• [Action item]:
Decide whether each statement agrees with the passage on Brazil's Pride parade below, answering yes or no and quoting the exact words that settle it.
1. Sunday's parade was the country's second Pride parade since Bolsonaro took office.
2. The Stonewall Riots inspired this year's Pride theme.
3. Bolsonaro won the presidential election in January.

• [Source passage]:
------------

SÃO PAULO ― Millions of Brazilians sent a defiant message to right-wing President Jair Bolsonaro on Sunday, at the country’s first Pride parade since the ardent homophobe took office in January: They won’t go back into the closet, no matter how hard he tries to roll back the rights they’ve gained.
Bolsonaro, who won Brazil’s presidential election last October, once said that he’d rather have a dead son than a gay one and, at another point in his past, compared same-sex marriage to pedophilia. As president, he has made homophobic jokes during state visits to other countries and gleefully celebrated an openly gay congressman’s decision to flee the country amid death threats from Bolsonaro supporters. His government has implemented or attempted to enact a slew of anti-LGBTQ policies from the very beginning.
That such a figure now occupies the Palácio do Planalto, Brazil’s version of the White House, cast a long shadow over the annual Pride festivities here last weekend, 50 years after the Stonewall Riots in New York City, which inspired this year’s theme. And it inspired Brazilians, even those who have celebrated Pride from its beginning, to turn out in force.

------------

• [Extracted information]:
O 9.45 5.458 -2.443
O 7.523 8.612 -2.436
O 0.097 8.855 -2.425
Ho 1.946 1.138 -1.867
Ho 7.502 4.453 -1.895
Ho 5.629 7.617 -1.882
Ho 1.849 7.672 -1.896
Ho 3.791 10.869 -1.913
Ho 0.041 10.952 -1.892
Ho -0.004 4.363 -1.83
Ho 3.713 4.431 -1.824
Ho 9.46 7.601 -1.831
S -0.027 6.567 -0.077
S 7.528 6.558 -0.08
S 1.906 3.295 0.016
S 5.627 3.391 0.039
S 3.756 6.599 -0.008
S 1.918 9.795 -0.023
S 5.615 9.759 0.019
Ho 1.876 5.435 1.84
Ho 5.785 5.53 1.873
Ho 3.722 8.744 1.853
O 3.825 4.481 2.406
O 1.903 7.611 2.423
O 5.548 7.705 2.428
S 3.842 6.483 6.317

S in place of one Ho atom (Ho23O24S13, charge +2, atomic moments summing to 0.7 μB), loosely relaxed in r2SCAN:
60
Lattice="7.5209 0 -6.549 -3.7605 6.5133 -6.549 3.7605 6.5133 6.549" pbc="T T T"
O 5.051 7.544 -10.574
O 3.754 8.797 -9.074
O 5.652 5.448 -9.011
O 1.83 5.455 -8.989
Ho 3.764 4.329 -8.396
Ho 1.822 7.523 -8.233
Ho 5.694 7.515 -8.224
S 1.871 3.273 -6.555
S 5.642 3.278 -6.552
S 3.739 6.517 -6.561
S 5.62 9.759 -6.577
S -0.075 6.535 -6.485
Ho 3.718 2.247 -4.772
Ho -1.944 5.314 -4.736
Ho 1.85 5.424 -4.681
Ho 5.66 5.421 -4.673
Ho 7.524 8.625 -4.668
Ho 0.04 8.738 -4.73
Ho 3.76 8.665 -4.688
Ho 5.677 11.847 -4.725
S 7.521 1.904 -4.087
O -0.034 4.333 -4.144
O 3.735 4.341 -4.128
O 1.862 7.611 -4.136
O 5.628 7.599 -4.12
O 3.784 10.83 -4.145
O 7.501 10.799 -4.115
O 6.244 1.015 -4.018
O 7.532 4.655 -3.995
O 3.882 2.078 -2.535
O -0.123 8.581 -2.525
O 1.907 11.942 -2.464
O 0.039 2.182 -2.441
O 1.873 5.417 -2.44
O 5.58 5.461 -2.377
O 9.489 5.468 -2.379
O 3.741 8.674 -2.431
O 7.519 8.673 -2.408
Ho 1.889 1.072 -1.907
Ho -0.003 4.332 -1.867
Ho 3.768 4.329 -1.892
Ho 7.542 4.526 -1.854
Ho 1.862 7.579 -1.878
Ho 5.623 7.621 -1.857
Ho 0.022 10.842 -1.877
Ho 3.739 10.829 -1.879
Ho 9.453 7.639 -1.832
S 0.034 12.988 -0.063
S 1.882 3.221 0.008
S 5.641 3.253 -0.025
S 0.017 6.498 -0.012
S 3.748 6.473 -0.009
S 1.854 9.736 -0.028
S 7.594 6.564 0.071
Ho 5.666 5.437 1.844
Ho 3.752 8.677 1.842
Ho 1.878 5.443 1.898
O 3.798 4.32 2.417
O 1.895 7.613 2.442
O 5.655 7.619 2.388

S in place of one Ho atom (Ho23O24S13, charge -2, atomic moments summing to 0.8 μB), loosely relaxed in r2SCAN:
60
Lattice="7.5209 0 -6.549 -3.7605 6.5133 -6.549 3.7605 6.5133 6.549" pbc="T T T"
O 1.904 5.34 -8.955
O 5.614 5.408 -8.972
O 3.669 8.63 -8.66
Ho 1.819 7.559 -8.453
Ho 3.776 4.297 -8.393
Ho 5.61 7.608 -8.447
S 5.598 3.25 -6.587
S -0.008 6.507 -6.578
S 7.511 6.504 -6.561
S 3.732 6.477 -6.528
S 5.661 9.756 -6.546
Ho 5.572 5.394 -4.763
Ho 3.781 2.154 -4.702
Ho -1.911 5.428 -4.715
Ho 1.839 5.443 -4.711
Ho -0.047 8.738 -4.691
Ho 3.741 8.677 -4.728
Ho 7.52 8.656 -4.702
Ho 5.668 11.949 -4.696
S 8.299 2.821 -4.306
O 5.62 7.574 -4.153
O -0.02 4.327 -4.131
O 3.719 4.358 -4.141
O 7.468 4.367 -4.148
O -1.702 7.469 -4.093
O 1.852 7.621 -4.145
O 3.776 10.833 -4.137
O 7.537 10.805 -4.122
O 5.358 0.908 -4.046
O 5.654 5.41 -2.478
O 1.849 5.463 -2.464
O 7.502 8.634 -2.452
O 3.753 8.663 -2.46
O -0.019 2.167 -2.444
O 3.717 2.224 -2.424
O 9.373 5.416 -2.447
O 0.016 8.728 -2.42
O 1.922 11.945 -2.438
Ho -0.029 4.329 -1.853
Ho 3.747 4.359 -1.89
Ho 1.855 7.613 -1.883
Ho 5.635 7.569 -1.89
Ho 3.775 10.838 -1.871
Ho -0.002 10.891 -1.854
Ho 1.862 1.1 -1.841
Ho 7.51 4.291 -1.811
Ho 9.409 7.583 -1.826
S 1.949 3.332 -0.151
S 5.604 3.289 0.022
S 3.759 6.527 -0.022
S 7.498 6.485 -0.043
S 1.885 9.744 -0.015
S 5.611 9.74 -0.008
S -0.002 12.984 -0.047
Ho 1.93 5.4 1.841
Ho 3.754 8.678 1.849
Ho 5.682 5.443 1.854
O 3.817 4.415 2.424
O 1.887 7.577 2.424
O 5.625 7.604 2.427

S in place of one Ho atom (Ho23O24S13, charge -4, atomic moments summing to 0.8 μB), relaxed in r2SCAN:
60
Lattice="7.5209 0 -6.549 -3.7605 6.5133 -6.549 3.7605 6.5133 6.549" pbc="T T T"
O 1.894 5.316 -8.99
O 5.497 5.292 -8.959
O 3.643 8.625 -8.673
Ho 5.666 7.614 -8.576
Ho 1.817 7.546 -8.477
Ho 3.719 4.242 -8.389
S -0.004 6.477 -6.654
S 3.685 6.471 -6.562
S 5.652 9.751 -6.59
S 5.604 3.25 -6.532
S -3.704 6.493 -6.5
Ho 3.714 8.703 -4.782
Ho 3.762 2.152 -4.715
Ho -1.885 5.313 -4.708
Ho 1.765 5.47 -4.703
Ho 5.526 5.464 -4.744
Ho 7.493 8.548 -4.692
Ho -0.05 8.728 -4.695
Ho 5.667 11.911 -4.726
O 3.625 4.331 -4.157
O 1.908 7.627 -4.164
O 5.524 7.624 -4.171
O 3.758 10.841 -4.161
O 5.329 0.877 -4.072
S 8.527 2.776 -4.121
O -0.02 4.228 -4.132
O 7.488 10.712 -4.135
O 7.436 5.527 -3.886
O -0.913 6.969 -3.887
O 1.796 5.451 -2.469
O 3.739 8.68 -2.467
O -0.011 2.146 -2.414
O 3.701 2.197 -2.438
O 5.44 5.387 -2.427
O 9.523 5.47 -2.365
O 7.478 8.586 -2.439
O 0.099 8.816 -2.405
O 1.937 11.956 -2.444
Ho 7.531 4.363 -2.021
Ho -0.079 4.342 -1.862
Ho 3.659 4.326 -1.888
Ho 5.592 7.523 -1.914
Ho 1.835 7.612 -1.917
Ho 3.766 10.83 -1.892
Ho 1.863 1.09 -1.831
Ho 9.406 7.575 -1.829
Ho 0.035 10.903 -1.841
S 1.891 3.319 -0.123
S -0.062 6.537 -0.14
S 7.485 6.463 -0.079
S 5.586 3.287 -0.01
S 3.719 6.521 -0.023
S 1.901 9.715 -0.008
S 5.585 9.713 -0.022
Ho 5.659 5.43 1.829
Ho 3.759 8.633 1.848
Ho 1.865 5.398 1.87
O 3.839 4.431 2.427
O 1.916 7.624 2.431
O 5.627 7.584 2.419

Ho in place of one O atom (Ho25O23S12, charge +1, atomic moments summing to 1.6 μB), loosely relaxed in r2SCAN:
60
Lattice="7.5209 0 -6.549 -3.7605 6.5133 -6.549 3.7605 6.5133 6.549" pbc="T T T"
S 3.752 6.516 -13.081
O 1.843 5.341 -9.016
O 5.674 5.322 -9.025
Ho 1.583 7.448 -8.581
Ho 5.915 7.421 -8.574
Ho 3.763 4.331 -8.445
Ho 3.754 8.683 -7.273
S 1.875 3.275 -6.547
S 5.649 3.262 -6.528
S 3.749 6.333 -6.523
S -0.011 6.511 -6.54
S 5.799 9.848 -6.537
Ho 3.718 2.204 -4.741
Ho 7.519 2.171 -4.661
Ho -1.89 5.377 -4.74
Ho 1.852 5.418 -4.667
Ho 5.622 5.431 -4.707
Ho 0.011 8.701 -4.707
Ho 7.544 8.665 -4.669
Ho 5.646 11.92 -4.711
Ho 3.759 8.683 -4.403
O 5.588 1.066 -4.165
O 7.534 4.39 -4.16
O -1.841 7.564 -4.16
O 0.01 4.323 -4.131
O 3.744 4.357 -4.137
O 1.907 7.59 -4.091
O 5.636 7.63 -4.093
O 3.74 10.832 -4.094
O 7.516 10.833 -4.14
O 3.65 2.198 -2.478
O 5.586 5.504 -2.465
O 9.478 5.513 -2.478
O 0.089 8.699 -2.464
O -0.001 2.173 -2.434
O 1.867 5.421 -2.414
O 7.535 8.68 -2.414
O 1.883 11.959 -2.417
O 3.761 8.682 -2.302
Ho 7.54 4.673 -2.026
Ho 3.748 4.347 -1.895
Ho 0.016 10.869 -1.891
Ho 1.827 1.092 -1.844
Ho 0.024 4.296 -1.845
Ho 1.885 7.564 -1.791
Ho 5.669 7.624 -1.792
Ho 9.43 7.644 -1.846
Ho 3.726 10.866 -1.791
S 1.88 3.246 0.02
S 5.487 3.355 0.025
S 0.008 6.504 0.008
S 3.776 6.508 0.001
S 7.524 6.525 0.007
S 1.866 9.76 0
Ho 1.931 5.446 1.809
Ho 3.76 8.685 1.838
Ho 5.646 5.457 1.881
O 3.781 4.351 2.413
O 1.891 7.619 2.417
O 5.617 7.598 2.418

Ho in place of one O atom (Ho25O23S12, charge +3), loosely relaxed in r2SCAN:
60
Lattice="7.5209 0 -6.549 -3.7605 6.5133 -6.549 3.7605 6.5133 6.549" pbc="T T T"
O 1.839 5.404 -9.007
O 5.646 5.36 -9.048
Ho 5.852 7.436 -8.558
Ho 3.75 4.269 -8.476
Ho 1.634 7.501 -8.55
Ho 3.771 8.688 -6.878
S 5.633 3.262 -6.577
S 3.754 6.298 -6.637
S 5.84 9.883 -6.632
S 1.901 3.286 -6.541
S 7.49 6.488 -6.543
S -0.011 6.55 -6.542
Ho 7.52 2.172 -4.866
Ho 3.737 2.222 -4.752
Ho -1.914 5.383 -4.754
Ho 1.827 5.427 -4.68
Ho 5.639 5.417 -4.707
Ho 7.545 8.64 -4.681
Ho -0.011 8.691 -4.707
Ho 5.651 11.948 -4.704
O -0.011 4.338 -4.158
O 3.745 4.395 -4.151
O 7.483 10.817 -4.151
O 5.674 1.116 -4.135
O 7.527 4.298 -4.141
O -1.921 7.615 -4.141
O 1.908 7.617 -4.081
O 5.606 7.617 -4.083
Ho 3.756 8.683 -4.132
O 3.762 10.816 -4.082
O 0 2.172 -2.468
O 3.696 2.202 -2.496
O 5.639 5.477 -2.461
O 9.457 5.469 -2.503
O 0.04 8.665 -2.461
O 1.829 5.441 -2.432
O 7.533 8.634 -2.433
O 1.919 11.978 -2.433
O 3.76 8.683 -2.115
Ho 7.556 4.608 -2.01
Ho 1.84 1.114 -1.88
Ho -0.006 4.293 -1.881
Ho 3.703 4.388 -1.926
Ho 9.446 7.62 -1.882
Ho 0.068 10.886 -1.93
Ho 1.836 7.553 -1.723
Ho 5.699 7.587 -1.723
Ho 3.743 10.915 -1.723
S 5.457 3.364 -0.089
S 1.886 3.259 -0.029
S 3.775 6.479 0.007
S 7.559 6.502 0.006
S 1.843 9.774 0.006
Ho 1.936 5.423 1.792
Ho 3.761 8.683 1.815
Ho 5.668 5.471 1.869
O 3.813 4.328 2.395
O 1.888 7.592 2.391
O 5.644 7.607 2.392
S 3.758 6.506 6.521

Ho in place of one O atom (Ho25O23S12, charge +5), loosely relaxed in r2SCAN:
60
Lattice="7.5209 0 -6.549 -3.7605 6.5133 -6.549 3.7605 6.5133 6.549" pbc="T T T"
O 5.284 7.821 -10.31
Ho 3.753 8.697 -9.095
O 5.698 5.338 -8.961
O 1.712 5.414 -8.929
Ho 3.696 4.357 -8.394
Ho 6.102 7.268 -8.066
Ho 1.354 7.356 -8.062
S 3.736 6.671 -6.817
S 5.516 9.67 -6.818
S 5.571 3.36 -6.557
S 7.469 12.914 -6.558
S 1.886 3.319 -6.523
S -0.258 6.472 -6.376
Ho 7.527 2.172 -5.401
Ho 1.86 5.432 -4.678
Ho 3.758 8.684 -4.736
Ho 7.526 8.663 -4.677
Ho 3.721 2.286 -4.62
Ho -1.961 5.33 -4.619
Ho 5.71 5.41 -4.566
Ho -0.053 8.634 -4.563
Ho 5.621 12.007 -4.57
O 1.888 7.608 -4.189
O 5.625 7.605 -4.186
O 3.761 10.84 -4.189
O 0.003 4.335 -4.133
O 3.816 4.439 -4.104
O 7.407 10.852 -4.106
O 6.007 1.286 -3.767
O 7.512 3.936 -3.768
O 3.759 8.685 -2.463
O 0 2.172 -2.423
O 3.654 2.166 -2.414
O 1.9 5.422 -2.439
O 9.453 5.524 -2.41
O 5.712 5.582 -2.375
O 0.095 8.547 -2.374
O 7.515 8.706 -2.437
O 1.865 11.927 -2.44
Ho 1.789 1.048 -1.915
Ho 0.079 4.283 -1.912
Ho 2.001 7.554 -1.85
Ho 9.413 7.701 -1.913
Ho 3.662 10.771 -1.852
Ho 3.804 4.391 -1.845
Ho 5.617 7.727 -1.85
Ho 0.02 10.791 -1.846
Ho 7.578 4.93 -1.506
S 5.792 3.199 -0.28
S 2.002 3.264 -0.007
S 3.808 6.477 0.028
S 1.824 9.743 0.028
S 0.168 6.312 0.175
S 7.617 6.759 0.176
Ho 3.761 8.683 1.807
Ho 1.998 5.4 1.931
Ho 5.654 5.443 1.871
O 3.818 4.244 2.444
O 1.884 7.6 2.417
O 5.635 7.598 2.415

Ho in place of one O atom (Ho25O23S12, charge -1), loosely relaxed in r2SCAN:
60
Lattice="7.5209 0 -6.549 -3.7605 6.5133 -6.549 3.7605 6.5133 6.549" pbc="T T T"
S 3.747 6.527 -13.058
O 1.811 5.325 -9.013
O 5.719 5.317 -9.009
Ho 1.649 7.472 -8.582
Ho 5.867 7.466 -8.585
Ho 3.77 4.414 -8.429
Ho 3.759 8.685 -7.515
S 1.865 3.269 -6.552
S -0.001 6.491 -6.557
S 5.663 3.258 -6.503
S 3.748 6.38 -6.466
S 5.764 9.827 -6.473
Ho 3.716 2.191 -4.727
Ho -1.88 5.383 -4.724
Ho 1.874 5.411 -4.67
Ho 5.613 5.435 -4.706
Ho 0.02 8.706 -4.707
Ho 7.536 8.686 -4.669
Ho 5.647 11.913 -4.706
Ho 7.517 2.17 -4.456
Ho 3.758 8.683 -4.535
O 5.508 1.023 -4.194
O 7.534 4.487 -4.188
O -1.759 7.516 -4.189
O 0.027 4.315 -4.122
O 3.74 4.334 -4.129
O 1.906 7.569 -4.104
O 5.653 7.64 -4.104
O 3.724 10.844 -4.106
O 7.536 10.842 -4.126
O 3.623 2.153 -2.463
O 5.579 5.539 -2.462
O 9.456 5.554 -2.463
O 0.122 8.684 -2.463
O 0 2.175 -2.42
O 1.903 5.402 -2.408
O 3.761 8.681 -2.372
O 7.536 8.718 -2.407
O 1.849 11.936 -2.411
Ho 7.529 4.607 -2.037
Ho 3.815 4.294 -1.882
Ho -0.058 10.838 -1.877
Ho 1.816 1.067 -1.827
Ho 0.049 4.302 -1.827
Ho 1.909 7.557 -1.824
Ho 5.664 7.649 -1.822
Ho 9.417 7.663 -1.829
Ho 3.71 10.847 -1.822
S 1.869 3.236 0.044
S 0.02 6.523 -0.007
S 3.778 6.518 -0.003
S 7.502 6.526 -0.008
S 1.872 9.754 -0.006
S 5.529 3.333 0.081
Ho 1.918 5.454 1.824
Ho 3.762 8.688 1.846
Ho 5.63 5.437 1.878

------------

• [Task answer]:
1. No. It was "the country’s first Pride parade since" he took office.
2. Yes. The passage refers to "the Stonewall Riots in New York City, which inspired this year’s theme."
3. No. He "won Brazil’s presidential election last October."